Howard Weaver, McClatchy’s VP for news, explains in “Foreign correspondence for Yahoo! News” why the deal the companies have made breaks new ground:
McClatchy, the country’s third largest newspaper publisher with 31 daily and 50 weekly newspapers and a big Internet portfolio, is going to start providing next-generation international news for some of the Yahoo! News pages. To start, we’ll be looking especially to our foreign bureaus: Baghdad, Cairo, Jerusalem and Beijing are first in line to contribute, scheduled to begin early in the second quarter.
They won’t just be sending news stories, though that’s a foundation for the plan. In addition, they’ll produce blogs available only at Yahoo! and McClatchy that take readers deeper — “behind the headlines” is the applicable cliché. Called “Trusted Voices,” we’ll encourage them to color outside the lines of traditional journalism in their blogs, offering readers a boots-on-the-ground perspective from the Arab street in Egypt or the increasingly crowded slopes of Everest (to name two of their recent datelines). Maybe Hannah Allam will provide a list of the Egyptian websites or blogs she finds most useful in understanding politics there; Dion Nissenbaum might help you unravel the political connections of those Israeli newspapers you always hear quoted. Tim Johnson, who covers China and Asia from Beijing, could offer insight into obstacles facing people thinking about going for the Olympics in 2008.
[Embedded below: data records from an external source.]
Simulation summary

Cd4S3Te(010) slab (space group Cm), 10.6 Å film by GGA-PBEsol -> surface energy 0.29 J/m2
AgAuMn(100) slab (space group I4mm), 5.0 Å film by SevenNet-0 (machine-learned potential) -> surface energy 1.20 J/m2
GaCu2La2(100) slab (space group Immm), 4.3 Å film by r²SCAN+SOC (remark: doubtful: it includes the strain energy of another functional's geometry) -> surface energy 1.03 J/m2
K5LiSb2 (space group R-3m), (10-10) surface, 5.1 Å film by optB88-vdW -> surface energy 0.41 J/m2
Ga5Ge(100) slab (space group Cmmm), 11.7 Å film by r²SCAN -> surface energy 0.36 J/m2
HgZn4STe4 (space group R3m), (11-20) surface, 8.5 Å film by HSE -> surface energy 0.15 J/m2
Ga3N2P(010) slab (space group Cmc2_1), 8.8 Å film by PBEsol+D3 (remark: doubtful: it includes the strain energy of another functional's geometry) -> surface energy 1.48 J/m2
ZnBa2(101) slab (space group I4/mcm), 13.7 Å film by r²SCAN -> surface energy 0.40 J/m2
Ti2Fe (space group I4/mmm), (110) surface, 6.3 Å film by HSE12 (remark: doubtful: it includes the strain energy of another functional's geometry) -> surface energy 2.56 J/m2
Rb2Se5(010) slab (space group C2/m), 12.7 Å film by r²SCAN -> surface energy 0.27 J/m2
CoZr2Sc(100) slab (space group Pnma), 6.2 Å film by GGA-PBEsol -> surface energy 1.92 J/m2
RbCsO2Cl(010) slab (space group Cm), 4.9 Å film by r²SCAN+D3(BJ) (remark: doubtful: the reference from which the result counts may be unsound) -> surface energy 0.24 J/m2
FeMnCaGe2(100) slab (space group I-4m2), 5.8 Å film by PET-OMat-S (machine-learned potential) -> surface energy 1.27 J/m2
HfZrSn (space group P-62m), (10-10) surface, 20.0 Å film by HISS (remark: doubtful: it includes the strain energy of another functional's geometry) -> surface energy 2.04 J/m2
La2AgIn3 (space group P3m1), (11-20) surface, 7.3 Å film by HSE (remark: doubtful: it includes the strain energy of another functional's geometry) -> surface energy 1.00 J/m2
radium oxide(11-20) slab (space group P6_3/mmc), 11.6 Å film by GGA-PBEsol -> surface energy 0.48 J/m2
LiSbS (space group P21/m), (010) surface, 10.9 Å film by r²SCAN (remark: doubtful: the cells may differ in a second way, such as a distortion that only some of them made, so their differences needn't come from the stated change) -> surface energy 0.50 J/m2
CoVGe(010) slab (space group Pnma), 3.6 Å film by r²SCAN+rVV10 (remark: doubtful: it includes the strain energy of another functional's geometry) -> surface energy 2.37 J/m2
ZnMgTe2(010) slab (space group Pna2_1), 4.4 Å film by PBEsol+D3(BJ) -> surface energy 0.53 J/m2
WCoNi2 (space group I4/mmm), (100) surface, 3.5 Å film by r²SCAN (remark: doubtful: the cells may be in different spin or electronic states, so their differences needn't come from the stated change) -> surface energy 3.03 J/m2
Sc3BiTe2 (space group I4/mmm), (001) surface, 8.8 Å film by PET-OMAD-S (machine-learned potential) -> surface energy 0.49 J/m2
Sc4AsS3(100) slab (space group I4/mmm), 13.1 Å film by r²SCAN -> surface energy 0.64 J/m2
Sn3Ge4C(11-20) slab (space group P3m1), 6.1 Å film by MACE-MPA-0 (machine-learned potential) -> surface energy 0.42 J/m2
La6GeSe5(010) slab (space group C2/m), 6.4 Å film by r²SCAN+SOC (remark: doubtful: it includes the strain energy of another functional's geometry) -> surface energy 0.86 J/m2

Some of these will be new efforts launched especially for this Yahoo! partnership; others are already under way. Tim’s been blogging from China for years at China Rises. The Iraqi employees at our Baghdad bureau offer a gritty, street-level view of the war no non-native reporter could duplicate at their group blog Inside Iraq.
This is the kind of thing news organizations should be doing as a matter of routine. McClatchy and Yahoo are changing the industry with this move. Let’s see who follows.